KENOSHA COUNTY -- Kenosha County Sheriff David Beth said Monday, Feb. 26 he wants to start a new conversation to end school shootings. He said he believes what happens in the classroom could save lives.
When a fire alarm goes off, the goal at many schools is 60 seconds. Sheriff Beth said if we would take a few more steps before running outside, tragedy could be prevented.
On Feb. 14, Nikolas Cruz is accused of shooting and killing 17 people at Marjory Stoneman Douglas High School in Parkland, Florida. Beth said it has impacted him as both a sheriff and a parent.
"I got a 14-year-old in grade school, 16-year-old in high school and I couldn't imagine having my kids running out the door and getting shot. Those 17 parents in Florida -- I can't imagine that," Sheriff Beth said.
Sheriff Beth said he wants to start a new conversation on how fire alarms are responded to when it's not a drill.
"We're trained to run outside. In the wrong case, it could be a death trap," Sheriff Beth said.
Sheriff Beth is proposing that after a fire alarm goes off, but before students run outside, students could line up inside a classroom until official word comes from the office. They could locate the alarm and confirm flames or smoke, or move children from one area to a different part of the school.
"The key is getting out quickly," Kenosha Fire Chief Charles Leipzig said.
Chief Leipzig said he's open to those conversations.
"What are the risks? With fire we know the risk.

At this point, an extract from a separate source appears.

According to PBE+D3(BJ), NbSeTe [P$\bar{3}$m1] (in the MoSeTe lattice) has a mean distance to the nearest neighbour of 2.639 Å and a mean distance from the Nb site to its 6 nearest neighbours of 2.675 Å.

According to DFT (PBEsol), NiAs-type molybdenum mononitride (+4.5% shear deformation between [11$\bar{2}$0] and [0001]) has a mean distance to the nearest neighbour of 2.119 Å, a shortest distance from N to its first shell of neighbours of 2.119 Å and a longest distance from N to its first shell of neighbours of 2.203 Å.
Calculations on Ta substituting for Ti in TiSi2 (P3212) (1 in 9) with r²SCAN yield a cell parameter a of 4.716 Å, a c of 6.557 Å, an avg. dopant–NN distance (10 neighbors) of 2.686 Å and a relative change in volume per atom of 0.336 %.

With active shooter, the reality is, it's not a prescribed method that anyone subscribes to so we're left to deal with the risk as we see it," Chief Leipzig said.
With how quickly fire spreads, he believes staying inside isn't the answer, but said he's willing to work together so the massacre in Parkland, Florida doesn't happen again.

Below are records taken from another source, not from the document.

Simulation summary

| crystal | case | method | remark | result |
|---|---|---|---|---|
| free pair of neutral gallium and tellurium atoms | state: lowest found, energy reference: free atoms | scalar-relativistic r2SCAN | not checked against measurements | energy relative to the separated atoms at R = 0.3 Å 9725.5 eV; energy relative to the separated atoms at R = 0.35 Å 6551.6 eV; energy relative to the separated atoms at R = 0.45 Å 3266.4 eV; energy relative to the separated atoms at R = 0.5 Å 2334.5 eV; energy relative to the separated atoms at R = 0.6 Å 1290.8 eV; energy relative to the separated atoms at R = 0.7 Å 768.4 eV |
| amorphous SiO2 with 4.1 OH per nm² | reaction Mo(cht)(CO)3 → Mo(cht)(CO)2* + CO (Mo(cht)(CO)3 = tricarbonyl(cycloheptatriene)molybdenum) at a full inhibitor layer of (dimethylamino)trimethylsilane (bound by SiMe3(NMe2) + H* → SiC3H9* + C2H7N; 2.8 per nm²), 1.45 nm² cell, gas at 10 Pa | transition-state theory on ωB97M-V//r2SCAN+rVV10 | not checked against measurements; a spectator ligand has slipped on or left its metal; from a constrained structure, not a true saddle; one patch of a glass that a learned potential made; the slab has a lower form; with estimated vibrations | log10 of the first-order rate constant for reaction of the adsorbed species, in s⁻¹, at 250 °C -13.8 |
| amorphous indium-gallium oxide (1:5 In:Ga) | O atom (bonded to 3 Ga; 3.36 Å from the defect) at an O vacancy (charge 0; the missing O was bonded to 3 Ga; nearest metals Ga at 1.4 Å, Ga at 1.5 Å, Ga at 2.3 Å, Ga at 2.7 Å and Ga at 3.4 Å) | HSE06 on r2SCAN geometries | such values missed their lab check; a learned potential made the glass; includes a lasting rearrangement of the glass; the sign means little, as η is near 1 | ¹⁷O NMR quadrupolar coupling parameter C_Q 5.45 MHz |
| gas-phase reaction InCl2(OEt) → InCl(OEt) + Cl | - | a collision-limit estimate on CCSD(T)//PBE0-D3(BJ) | not checked against measurements | upper-bound log10 k(p→∞) at 200 °C, with k in s⁻¹ -22.7; upper-bound log10 k(p→∞) at 300 °C, with k in s⁻¹ -15.8; upper-bound log10 k(p→∞) at 400 °C, with k in s⁻¹ -10.9 |
| the reaction Mo((CH3)3CN)(NH)* → Mo((CH3)3CN)N* + H* on Mo/N-terminated β-Mo2N(001) | - | rev-vdW-DF2 | this method missed its lab check; the program warned about an electronic state | forward activation barrier from the adsorbed reactant 1.46 eV |
| vapor-phase elimination of atomic F from CF₃SF₅ to give SF₄CF₃ | parent molecule: trifluoromethylsulfur pentafluoride | r2SCAN-D4//ωB97X-D3(BJ) | not checked against measurements | BDE at 0 K 4.18 eV |
| gas-phase dissociative ionization e⁻ + TiF2(NMe2) → TiF(NMe2)⁺ + F + 2 e⁻ | - | ωB97M-V//ωB97X-D3(BJ) | not checked against measurements | Eth (thermochemical, 0 K) 13.03 eV |
| fluorinated wurtzite ZnO(10-10), with 11.9 F per nm² | band of the antisymmetric Zn-F stretch of F bonded to two Zn (mixed with the antisymmetric Zn-O stretch of O bonded to four Zn; the lower in wavenumber of 2 such; 4 modes per cell), slab model with a cell area of 1.3 nm² | rev-vdW-DF2 | not checked against measurements; less sure, as it couples to atoms that were held | IR intensity per cell with the field normal to the surface 0.2 km/mol |
| Si₃₀C₁₀O₅₅H₃₀ model of organosilicate glass (SiCOH) with a methyl-to-silicon ratio of 1:3 | one CH4 molecule, lowest-energy interstitial site of one cell, centre 2.52 Å from the nearest pristine host atom, shortest nonbonded contact H···H 2.38 Å | PBE0-D3(BJ) on r2SCAN+rVV10 geometries | not checked against measurements; the glass is a bond-switching model | solution energy (relative to the free gas, negative if bound) -0.29 eV |
| the reaction TaNF2* → TaNF* + F* on N-terminated ε-TaN(10-11) | - | harmonic transition-state theory on optB88-vdW//rev-vdW-DF2 | the same calculation in rev-vdW-DF2 missed its lab check on barriers | log10(k1/s⁻¹), forward step, T = 200 °C 5.5; log10(k1/s⁻¹), forward step, T = 300 °C 6.8; log10(k1/s⁻¹), forward step, T = 400 °C 7.7; log10 of the reverse rate coefficient in s⁻¹ per surface site at 300 °C, for unit coverages of the reacting species 5.3 |
| free pair of neutral indium and antimony atoms | head-on approach along the lowest potential curve found, at the stated c.m. energy | scalar-relativistic PBE0 | not checked against measurements | distance of closest approach at 1 eV 2.127 Å; distance of closest approach at 3 eV 1.988 Å; distance of closest approach at 10 eV 1.762 Å; distance of closest approach at 30 eV 1.514 Å; distance of closest approach at 100 eV 1.234 Å; distance of closest approach at 300 eV 0.991 Å |
| Ga₂O₃ with an amorphous structure | O atom (bonded to 2 Ga at 1.77 to 1.78 Å), defect-free quenched configuration #4 | r2SCAN with semicore states | such values missed their lab check; a learned potential made the glass | ¹⁷O NMR quadrupolar coupling parameter C_Q -5.45 MHz |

"'The fact that people are resorting to different tactics to amass their means is not only disturbing, but it's something we both have to adapt to," Chief Leipzig said.
Sheriff Beth said he hopes his ideas will spark conversations for school administrators and first responders. He said he hopes to continue spreading his ideas while working in conjunction with other existing programs.